Last Friday, the House of Representatives passed the “Corporate and Financial Institution Compensation Fairness Act of 2009.” We summarized the bill as originally introduced by Representative Barney Frank in our previous memorandum entitled “Recent Executive Compensation Legislative Proposals.”The core of the bill as passed by the House remains largely the same. In addition to certain technical modifications, however, the revised bill introduces a few important changes. Below is a brief summary of each of the bill’s key provisions and the significant changes from the prior form.

Advisory Say on Pay

The bill would require all public companies to hold an advisory “say on pay” vote annually with respect to executive compensation generally. In addition, the bill would require an advisory vote to approve any “golden parachutes” paid in connection with certain mergers and acquisitions transactions, if not previously approved in the annual vote, where shareholders are asked to approve such transactions.

  • The golden parachute provisions would apply to all named executive officers. The bill as introduced had applied only to “principal” executive officers.
  • The SEC would have the authority to exempt certain issuers from the “say on pay” rules. The SEC would be directed to take into account, among other considerations, the potential impact of the rules on smaller reporting issuers.
  • Institutional investment managers would be required to disclose their “say on pay” voting record at least annually.
  • “Say on pay” votes would remain advisory, without the effect of precluding future clawbacks. The Financial Services Committee markup of the bill had contained a provision that would have prohibited clawbacks on compensation that had been approved in an advisory vote, subject to certain exceptions. Importantly, this provision was struck from the final bill.

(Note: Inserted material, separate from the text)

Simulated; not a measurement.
{"material": "amorphous Tb₀.₈Ge₀.₂O₁.₁₆N₀.₂₉ on 4H-SiC", "family": "amorphous insulators on GaN and silicon carbide", "design": {"channel": "4H-SiC", "host": "Tb", "guest": "Ge", "share": 0.2, "nitrogen": 0.2}, "what": "one periodic stack of amorphous Tb₀.₈Ge₀.₂O₁.₁₆N₀.₂₉ and 4H-SiC(0001), with two interfaces", "formula": "Tb32C120Ge8H24N14O55Si120", "method": "Quenched from the melt with the learned potential PET-MAD, and partly relaxed in r²SCAN (our DFT code) with the channel's inner planes held. The barriers use this stack's line-up, HSE06 edges for the channel, and dielectric-dependent PBE0 edges for the vibrating glass. The channel is two mirrored halves, whose backs are capped with hydrogen and face each other across a gap.", "check_against_measurements": {"summary": "Barriers for holes were compared with 18 photoemission values from three groups, mostly of simple oxides on GaN. A change of insulator within one group's values was 0.63 eV off, against 1.03 eV for predicting no change, but among the metal oxides alone it was hardly better than predicting no change. Barriers for electrons failed the same check (1.6 eV off, no better than no change), and oxynitrides, the interface's own dipole and the other properties are unchecked.", "properties": {"barrier for holes": {"bar": "missed, with an error in a change of 0.63 eV, where 0.5 was allowed and predicting no change gives 1.03", "least_change_taken_as_resolved": "0.65 eV"}}, "failed": {"barrier for electrons": "an error in a change of 1.63 eV, against a bar of 0.50 and 1.60 for predicting no change"}}, "known_limit": "Against 12 measured cases on GaN and SiC, ten of this method's conduction edges were within about 0.8 eV, as often high as low. MgO's was about 3 eV too low, and that of an oxide of Al 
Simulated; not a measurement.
{"material": "HfO2 with Y on 6.25% of the cation sites and F on 3.12% of the anion sites, stress-free", "wanted": "its permittivity, stiffness and piezoelectric constants", "series": ["Fluorite oxides with 2 Y on cation sites and 2 F on anion sites, in a cell of 32 formula units, stress-free: the host changes", "HfO2 with 2 X on cation sites and 2 F on anion sites, in a cell of 32 formula units, stress-free: the element X changes", "HfO2 with n Y on cation sites and n F on anion sites, in a cell of 32 formula units, stress-free: the number n changes", "HfO2 with 2 Y on cation sites and 2 X on anion sites, in a cell of 32 formula units, stress-free: the element X changes"], "method": "Plane-wave PAW DFT in our DFT code, at 0 K, in a neutral periodic cell of 32 formula units, Hf30Y2O62F2, with a smooth cutoff centred at 570 eV (510 in HSE06). Structures were searched with the learned potential PET-MAD, and relaxed on the forces of r²SCAN+rVV10. The cations are in one fixed quasi-random arrangement. Vacancies and guest anions are on the lowest sites that a search of each stress-free phase found. The search for the tetragonal phase leans against forms in which Hf and Zr lose their eighth bond, so such a form can lie lower. The cell's edges are relaxed and its angles held, but for the monoclinic one. Values in r²SCAN, PBEsol, LDA and HSE06 are each relaxed again in that functional, on its own lattice. Gaps are between the last filled and the first empty level on four k-points that include Γ, after a search for lower electronic states. Optical permittivities and Born charges are by perturbation theory, on k-points that our DFT code refines. The ions' harmonic response, the stiffness and the Berry phases are by finite differences on the k-point (¼, ¼, ¼), and in HSE06 on those four points.", "definitions": "Permittivities are relative and at fixed strain, stiffnesses are at fixed field, and piezoelectric constants are the proper ones. All are those of one domain, with no part from moving walls, hopping defects or a change of phase. Axes 1, 2 and 3 are x, y and z, which lie along or near each cell's a, b and c. In the polar phase a is the long axis, and c points along the polarisation as counted from the fluorite structure. The tetragonal phase has a cell like the fluorite's, and its fourfold axis is that of its largest shift, which is usually a. d33f is along c, with the plane across it clamped. A mean is a third of the trace. The effective polar frequency is that at which one vibration with all the Born charges' strength would give the ions' part of the permittivity. The shifts are means along axis 3, for a field or a strain along it, and linearity is tested only there. Coordinations are Hoppe's effective ones.", "known_errors": ["Mean errors of r²SCAN+rVV10 against measurements at room temperature, with marks that were set beforehand: monoclinic and polar fluorites' static permittivity, 17% on 4 values (mark 25%); bulk yttria-stabilised zirconia's static permittivity, 21% on 4 values (mark 20%) and 44% on 1 change with doping, which misses; doped tetragonal and cubic films' static permittivity, 41% on 6 values (mark 25%), which misses; yttria-stabilised zirconia's optical permittivity, 9% on 1 value (mark 10%).", "For HfO2 and its alloys alone, the sizes were off by these amounts: static permittivity −31 to +145% (8 values).", "For ZrO2 and its alloys alone, the sizes were off by these amounts: static permittivity −11 to +27% (6 values); optical permittivity +9% (1 value).", "Laboratories differ by up to about half on these permittivities. Stiffnesses, piezoelectric constants, strained films and uncompensated vacancies weren't checked against measurements.", "Against denser k-meshes, in one or two doped cells, the semilocal permittivities, stiffnesses and e33 moved by 0.2% at most, and the shears' e by under 2%, but the one k-point splits tetragonal HfO2's two equal principal values by up to 6%.", "In 16 polar cells VASP, along our DFT code's patterns of shifts, differed on average by 2.9% in the ions' part of ε33, 3.7% in e33 and 0.6% in C33.", "In 3 doped hafnias, the standard deviation between two or three quasi-random arrangements was 0 to 2% in the monoclinic phase's mean static permittivity, 1 to 5% in the polar one's, 18 to 39% in the tetragonal one's and 7 to 43% in e33.", "In 5 doped zirconias, the standard deviation between two or three quasi-random arrangements was 0 to 1% in the monoclinic phase's mean static permittivity, 1 to 10% in the polar one's, 2 to 7% in the tetragonal one's and 3 to 32% in e33.", "In 49 random cases, two searches for the structures ended over 2 meV per formula unit apart in 21 of 218 phases, so a lower form may remain."], "doubts": ["Some of these results are doubtful; see the notes after them."], "phases": {"polar orthorhombic (Pca2₁)": {"mean_static_permittivity": {"r²SCAN+rVV10": 20.6, "r²SCAN": 21.3, "PBEsol": 21.9, "LDA": 20.7, "HSE06": 20.5}, "static_permittivity_11_22_33": {"r²SCAN+rVV10": [18.4, 22.0, 21.4], "r²SCAN": [18.8, 22.9, 22.1], "PBEsol": [19.5, 23.8, 22.3], "LDA": [18.6, 22.6, 21.0], "HSE06": [18.1, 21.9, 21.5]}, "mean_optical_permittivity": {"r²SCAN+rVV10": 4.63, "r²SCAN": 4.6, "PBEsol": 5.02,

Compensation Committee Independence

The bill would require compensation committee members and any advisors they hire to meet certain independence standards.

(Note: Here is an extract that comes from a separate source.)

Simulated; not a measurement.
{"formula": "In2O3", "space_group": "Ia-3", "property": "a dopant's or impurity's charge states, levels and formation energy", "of": {"defect": "Ru on In's site", "site": ["In", "8a", 0, 0, 0]}, "series": ["Guests on In's site in In2O3 (Ia-3)", "Ru on In's site in different crystals"], "results": {"r²SCAN": {"method": {"name": "r²SCAN supercell at one k-point, searched from several starting structures in PBEsol, corrected for its size, and set against HSE06's band edges, with the energies of the states that are stable or nearly so from a larger supercell of 160 atoms", "program": "VASP 6.6.1 for the supercells and the alignment of the band edges, and our DFT code for the host's permittivities, gap in HSE06 and competing phases, with our own scripts for the search, the relaxations and the size correction", "known_error": "As it's run here, against 33 measured levels of 4d and 5d metals on a site (21 in Si or Ge), this method was 0.18 eV off on average, or 14% of the gap (35% at worst), and mostly too high, where guessing mid-gap is 26% off. Any that it didn't find in the gap (5) count as at its edge. That passed our mark. The tests of the method as it's run here weren't blind: the calculation, and our rules for which values count, were refined after results on those cases had been seen, though nothing was fitted to them. Formation energies were checked only for 8 interstitial 3d metals in Si, and were 0.43 eV (16%) from measured ones on average, and mostly too low.", "formation_energies": "They are VASP's, all lowered by 0.07 eV, which is our DFT code's difference from it on single points at a charge of +2, each with its own elements. That is because VASP's PAW files here are lighter."}, "values": {"host_band_gap_in_HSE06_eV": 2.6, "stable_charges": [2, 1, 0], "further_charges_may_be_stable": true, "transition_levels": [{"charges": "+2/+1", "above_valence_band_eV": 1.68, "below_conduction_band_eV": 0.92}, {"charges": "+1/0", "above_valence_band_eV": null, "below_conduction_band_eV": null}], "formation_energy_with_fermi_level_at_valence_band_top_eV": {"+3": -2.99, "+2": -3.65, "+1": -1.96, "0": null}, "formation_energy_with_fermi_level_in_mid_gap_eV": -1.04, "growth_for_these_energies": {"favours_the_defect": "most", "chemical_potentials_from_elements_at_0_K_eV": {"Ru": 0.0, "In": -1.94}, "in_equilibrium_with": ["elemental Ru", "solid RuO₂ from the Materials Project"]}, "unpaired_electrons": {"+2": 3, "+1": 2}, "capture_of_a_carrier": {"charge_before": 1, "captures": "hole", "zero_phonon_line_eV": 1.68, "relaxation_energy_eV": 0.54, "mean_phonon_energy_meV": 64, "huang_rhys_factor": 8.5, "classical_barrier_to_nonradiative_capture_eV": 0.6, "emission_peak_if_radiative_eV": 1.14, "emission_width_at_300_K_eV": 0.48}}, "bader_charges": {"method": "Bader's partition of r²SCAN's density in our DFT code, on VASP's structures and spins, in units of e. They are usually much smaller than formal charges.", "by_the_cell's_charge": {"+2": {"guest": 2.16, 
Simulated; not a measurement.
{"series": "XPS shifts: added H atoms in amorphous InGaZnO₄", "what_changes": "the rate at which its melt was cooled, of whose effect the cells' later ageing undoes a part", "about": "These values are gathered from the members' own records, and the series may have further members that aren't given here. A pair of members is compared in the methods that have both. The methods disagree on it if two put it in opposite orders, each by more than any stated margin, and it's otherwise too close to tell if one is within that margin. Signs are counted likewise. A percentage is null where the mean size is within the margin. Agreement between methods doesn't show that they're right.", "quantities": [{"quantity": "the mean over a film of the Ga 2p shift of a metal with a share of the trapped electrons at charge −1 (with two electrons trapped on metals), with the hole, in eV", "methods_and_checks": ["Plane-wave PAW DFT in VASP 6.6.1, with the potentials In_d, Ga_d_GW, Zn, O and H, at 450 eV, in a periodic amorphous cell of about 72 metal atoms, made self-consistent at the one k-point (¼, ¼, ¼). Each run begins with a rough one in PBEsol, which in a charged cell gives a BRMIX warning, as it starts from neutral atoms. Every run is a single point at a structure that r²SCAN relaxed in our DFT code, in a cell that a learned potential had quenched. A defect's structure is a minimum from a search about one site. It needn't be the lowest there, nor its charge the stable one. The cell has one defect for about 100 O, and a uniform background cancels any charge. Its O are matched to the perfect film's by the least movement, which also names any vacant site, and a distance from the defect is from the nearest of that site and its H. r²SCAN and LAK are meta-GGAs, and HSE06 is a screened hybrid. A shift is a core electron's binding energy, as XPS sees it, less its element's mean in the perfect cell. An initial-state shift has no hole, and is that of the depth of r²SCAN's 1s level, for the metals too. A shift with the hole comes from the cost in total energy of taking an electron from one atom's O 1s, In 3d, Ga 2p or Zn 2p shell and out of the cell, while the valence electrons relax, without spin, and the atoms and the other core electrons are held. That cost less the 1s level's depth is set against its mean over eight O, or two atoms of that metal, drawn at random from the perfect cell, and the difference is added to the initial-state shift. A defect's cell is aligned with the perfect one on the levels of the half of the atoms that lie furthest from the defect. The atoms described are any hydroxyl's O, the nearest metal to any H on metal and, where electrons are trapped, the nearby metal or pair of metals whose spheres gain most s electrons in r²SCAN. Beside an H, those must also match the metals that hold the electrons in our DFT code. In a few per cent of traps, the second metal so chosen holds little of them. If that leaves no O or no metal, the most changed one is added, which is that within 4 Å whose 1s level the defect moves most, up or down. In, Ga and Zn count as bonded to O within 2.65, 2.35 and 2.5 Å, and to H within 2.45, 2.2 and 2.25, and H to O within 1.3. An initial-state shift can have the wrong sign beside a defect: in our first 450 or so defects, r²SCAN's hole added 0.4 to 1.0 eV at a hydroxyl, and took 0.3 to 1.0 eV from a metal with trapped electrons, 0.2 ± 0.1 from a hydride's metal and 0.1 ± 0.2 from an O beside a vacancy. Beside a charged defect that was alone, with no free carriers, the shifts would be roughly 0.2 eV higher for each positive charge and lower for each negative one, which can be 100% of them, and that isn't added. The few drawn atoms leave the zero of the shifts with a hole unsure by about 0.04 eV, or 8% of a shift of 0.5 eV. In five defects' cells, a cutoff of 600 eV or four k-points moved r²SCAN's shifts by at most 0.01 eV, or 2% of their mean size. Between gases, such shifts were within about 5% of those of PySCF with all electrons, though each metal had only two or three gases. No larger cell was tried, and no second code has repeated a film. Against hydroxyls' measured O 1s shifts in eight crystalline hydroxides and oxyhydroxides, r²SCAN's were 13% (0.15 eV) off on average, mostly too small, which passes our bar of 25%. LAK's were 11% off, and HSE06's 12%. In amorphous InGaZnO₄, ZnGa₂O₄ and ZnAl₂O₄, seven separations of O 1s from a metal's line, less the same in that metal's own oxide, were 78% (0.19 eV) off in r²SCAN, which misses that bar, though the sources themselves scatter by about 0.3 eV. The shifts of metal–metal bonds in GaSe and InSe had the right sign and were 33% too small, but are too few for a test. No shift at a vacancy or a hydride was checked. Sites with no such form, which can be most of them,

  • Although companies would still need to disclose whether their compensation committees had hired an independent compensation consultant, they would no longer need to explain why they had not.

 “Perverse Incentives” in Financial Institution Compensation

The bill would require certain “covered financial institutions” to disclose to Federal regulators the structure of their incentive-based compensation arrangements. Regulators could prohibit certain arrangements that are considered a threat to the institution or the financial system more broadly.

  • A rule of construction would clarify that the bill should not be construed as requiring the reporting of the actual compensation of particular individuals.
  • There would be an exemption for covered financial institutions with assets of less than $1 billion.
  • There would be a limited grandfathering rule that would protect from government recovery any incentive compensation paid under an arrangement that is in place on the date of enactment and does not extend for more than 24 months.
  • The Government Accountability Office would be required to carry out a study to determine whether there is a correlation between compensation structures and excessive risk taking.

The Senate is expected to turn to this legislation after Congress’s August recess.